- **Task prompt**
Here is a block of entries. Write out its lines exactly, from the first through the one containing "hexagonal close-packed yttrium".
======
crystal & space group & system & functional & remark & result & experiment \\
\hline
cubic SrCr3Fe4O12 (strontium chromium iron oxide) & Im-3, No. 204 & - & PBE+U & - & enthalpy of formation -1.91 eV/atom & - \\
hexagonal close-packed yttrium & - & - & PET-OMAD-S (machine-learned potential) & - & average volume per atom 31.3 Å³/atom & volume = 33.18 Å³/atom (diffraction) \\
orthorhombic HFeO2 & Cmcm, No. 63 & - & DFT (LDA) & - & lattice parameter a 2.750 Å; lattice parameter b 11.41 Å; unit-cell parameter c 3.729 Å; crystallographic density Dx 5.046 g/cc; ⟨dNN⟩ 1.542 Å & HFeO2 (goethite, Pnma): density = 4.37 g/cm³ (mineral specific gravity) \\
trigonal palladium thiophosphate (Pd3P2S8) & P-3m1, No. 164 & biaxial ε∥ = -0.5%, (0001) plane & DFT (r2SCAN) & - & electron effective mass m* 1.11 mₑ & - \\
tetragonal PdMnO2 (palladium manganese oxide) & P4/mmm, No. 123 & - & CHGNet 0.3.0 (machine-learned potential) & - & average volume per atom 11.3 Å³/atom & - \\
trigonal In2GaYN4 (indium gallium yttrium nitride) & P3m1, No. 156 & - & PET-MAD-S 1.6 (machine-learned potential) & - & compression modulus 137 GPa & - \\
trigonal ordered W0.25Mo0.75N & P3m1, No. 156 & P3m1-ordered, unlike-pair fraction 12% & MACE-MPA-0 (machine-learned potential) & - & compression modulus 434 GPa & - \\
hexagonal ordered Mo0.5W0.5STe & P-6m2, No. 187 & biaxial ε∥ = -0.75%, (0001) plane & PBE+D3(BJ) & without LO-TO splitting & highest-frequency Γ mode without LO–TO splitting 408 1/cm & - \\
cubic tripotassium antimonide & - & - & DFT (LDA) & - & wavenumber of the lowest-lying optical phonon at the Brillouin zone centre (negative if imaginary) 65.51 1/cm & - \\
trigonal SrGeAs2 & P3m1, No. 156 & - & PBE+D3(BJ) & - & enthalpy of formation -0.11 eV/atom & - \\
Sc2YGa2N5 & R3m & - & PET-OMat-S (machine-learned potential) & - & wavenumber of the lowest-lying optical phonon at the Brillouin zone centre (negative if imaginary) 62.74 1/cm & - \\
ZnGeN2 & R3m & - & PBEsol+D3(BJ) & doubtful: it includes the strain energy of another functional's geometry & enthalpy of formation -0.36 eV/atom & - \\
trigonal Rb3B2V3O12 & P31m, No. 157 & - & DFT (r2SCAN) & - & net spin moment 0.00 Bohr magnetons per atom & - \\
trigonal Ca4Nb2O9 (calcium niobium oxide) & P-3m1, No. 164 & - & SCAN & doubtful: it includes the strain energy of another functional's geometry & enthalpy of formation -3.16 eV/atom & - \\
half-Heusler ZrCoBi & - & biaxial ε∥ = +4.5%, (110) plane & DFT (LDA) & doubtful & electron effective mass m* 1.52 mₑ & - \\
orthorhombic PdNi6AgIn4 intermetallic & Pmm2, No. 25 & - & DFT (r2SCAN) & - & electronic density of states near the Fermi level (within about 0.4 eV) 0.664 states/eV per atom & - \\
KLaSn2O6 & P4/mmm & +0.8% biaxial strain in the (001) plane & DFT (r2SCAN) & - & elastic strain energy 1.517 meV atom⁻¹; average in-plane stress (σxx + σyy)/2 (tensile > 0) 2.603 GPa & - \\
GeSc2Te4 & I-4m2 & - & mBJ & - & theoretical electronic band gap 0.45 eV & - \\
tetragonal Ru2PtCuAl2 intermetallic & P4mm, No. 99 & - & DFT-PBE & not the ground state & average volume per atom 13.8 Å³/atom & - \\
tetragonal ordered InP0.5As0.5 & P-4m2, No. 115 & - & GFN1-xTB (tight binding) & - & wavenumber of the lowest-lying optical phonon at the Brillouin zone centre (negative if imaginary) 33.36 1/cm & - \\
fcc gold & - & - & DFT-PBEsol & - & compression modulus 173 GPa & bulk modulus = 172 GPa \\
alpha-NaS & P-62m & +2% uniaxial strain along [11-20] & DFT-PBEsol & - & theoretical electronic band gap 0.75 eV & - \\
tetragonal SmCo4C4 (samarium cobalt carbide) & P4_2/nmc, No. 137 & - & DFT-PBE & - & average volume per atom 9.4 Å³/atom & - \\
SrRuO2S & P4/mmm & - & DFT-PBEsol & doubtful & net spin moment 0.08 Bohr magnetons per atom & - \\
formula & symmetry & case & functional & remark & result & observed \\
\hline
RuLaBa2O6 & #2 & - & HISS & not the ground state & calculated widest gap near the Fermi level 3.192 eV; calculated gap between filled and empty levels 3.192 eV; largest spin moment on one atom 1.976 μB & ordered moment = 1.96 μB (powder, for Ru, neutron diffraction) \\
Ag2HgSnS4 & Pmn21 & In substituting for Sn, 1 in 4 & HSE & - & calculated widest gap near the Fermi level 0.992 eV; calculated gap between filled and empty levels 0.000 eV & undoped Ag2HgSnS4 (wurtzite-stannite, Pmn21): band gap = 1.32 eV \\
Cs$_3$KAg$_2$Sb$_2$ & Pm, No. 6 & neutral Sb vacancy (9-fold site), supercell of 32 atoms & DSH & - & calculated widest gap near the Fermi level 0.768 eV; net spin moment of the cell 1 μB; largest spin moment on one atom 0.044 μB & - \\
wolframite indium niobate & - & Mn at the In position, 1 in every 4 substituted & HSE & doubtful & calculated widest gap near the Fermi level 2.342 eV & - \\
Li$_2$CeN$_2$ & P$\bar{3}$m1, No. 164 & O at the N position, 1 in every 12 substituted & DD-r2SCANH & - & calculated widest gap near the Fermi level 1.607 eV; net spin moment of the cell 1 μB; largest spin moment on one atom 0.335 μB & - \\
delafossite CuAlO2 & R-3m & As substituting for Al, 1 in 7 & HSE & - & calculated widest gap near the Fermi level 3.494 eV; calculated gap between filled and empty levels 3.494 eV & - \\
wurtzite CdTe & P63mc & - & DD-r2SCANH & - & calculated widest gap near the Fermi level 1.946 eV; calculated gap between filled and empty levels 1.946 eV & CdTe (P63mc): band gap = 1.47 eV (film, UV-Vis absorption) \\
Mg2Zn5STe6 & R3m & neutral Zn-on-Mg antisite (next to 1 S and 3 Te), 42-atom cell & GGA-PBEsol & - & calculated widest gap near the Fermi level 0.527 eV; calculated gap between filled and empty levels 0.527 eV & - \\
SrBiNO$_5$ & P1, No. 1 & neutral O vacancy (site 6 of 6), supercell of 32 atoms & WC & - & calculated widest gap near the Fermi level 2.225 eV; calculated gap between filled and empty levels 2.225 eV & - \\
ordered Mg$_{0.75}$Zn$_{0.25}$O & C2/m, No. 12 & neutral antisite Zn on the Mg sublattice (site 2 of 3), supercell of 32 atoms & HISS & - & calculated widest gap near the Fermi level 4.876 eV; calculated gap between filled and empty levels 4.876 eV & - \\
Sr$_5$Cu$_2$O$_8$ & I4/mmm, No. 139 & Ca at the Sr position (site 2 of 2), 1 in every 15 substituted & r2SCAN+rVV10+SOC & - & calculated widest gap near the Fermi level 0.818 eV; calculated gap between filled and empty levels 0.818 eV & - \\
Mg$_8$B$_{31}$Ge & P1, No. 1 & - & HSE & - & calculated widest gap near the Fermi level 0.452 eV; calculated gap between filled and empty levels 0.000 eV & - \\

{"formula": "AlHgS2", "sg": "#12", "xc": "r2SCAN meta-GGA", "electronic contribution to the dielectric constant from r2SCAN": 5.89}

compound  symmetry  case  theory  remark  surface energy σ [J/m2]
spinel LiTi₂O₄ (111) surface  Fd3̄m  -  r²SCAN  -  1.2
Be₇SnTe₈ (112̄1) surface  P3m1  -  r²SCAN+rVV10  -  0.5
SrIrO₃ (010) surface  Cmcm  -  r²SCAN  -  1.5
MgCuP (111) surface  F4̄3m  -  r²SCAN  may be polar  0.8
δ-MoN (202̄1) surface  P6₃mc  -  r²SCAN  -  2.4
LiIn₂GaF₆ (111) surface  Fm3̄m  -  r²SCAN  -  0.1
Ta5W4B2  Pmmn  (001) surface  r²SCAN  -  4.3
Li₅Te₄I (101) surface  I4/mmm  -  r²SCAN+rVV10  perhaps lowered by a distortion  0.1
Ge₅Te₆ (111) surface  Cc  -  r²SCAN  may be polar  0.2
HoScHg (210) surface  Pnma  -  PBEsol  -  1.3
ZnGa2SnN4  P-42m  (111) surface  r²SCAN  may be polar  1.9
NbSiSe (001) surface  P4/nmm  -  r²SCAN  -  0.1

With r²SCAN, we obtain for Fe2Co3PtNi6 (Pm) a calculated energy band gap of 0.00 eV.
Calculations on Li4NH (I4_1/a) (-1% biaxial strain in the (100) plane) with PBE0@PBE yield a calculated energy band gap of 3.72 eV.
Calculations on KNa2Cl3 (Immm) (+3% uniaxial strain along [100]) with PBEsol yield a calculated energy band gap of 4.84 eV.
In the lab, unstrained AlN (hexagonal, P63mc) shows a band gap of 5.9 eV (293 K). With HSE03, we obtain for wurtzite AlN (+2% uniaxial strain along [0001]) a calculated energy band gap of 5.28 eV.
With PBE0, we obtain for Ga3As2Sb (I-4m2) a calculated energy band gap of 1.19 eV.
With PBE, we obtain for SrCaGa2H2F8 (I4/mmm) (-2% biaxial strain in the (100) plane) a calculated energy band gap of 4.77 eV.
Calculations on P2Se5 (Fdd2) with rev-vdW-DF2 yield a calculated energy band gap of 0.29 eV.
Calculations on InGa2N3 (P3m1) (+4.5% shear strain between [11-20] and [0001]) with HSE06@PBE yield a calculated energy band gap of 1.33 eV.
======
- **Response below**
crystal & space group & system & functional & remark & result & experiment \\
\hline
cubic SrCr3Fe4O12 (strontium chromium iron oxide) & Im-3, No. 204 & - & PBE+U & - & enthalpy of formation -1.91 eV/atom & - \\
hexagonal close-packed yttrium & - & - & PET-OMAD-S (machine-learned potential) & - & average volume per atom 31.3 Å³/atom & volume = 33.18 Å³/atom (diffraction) \\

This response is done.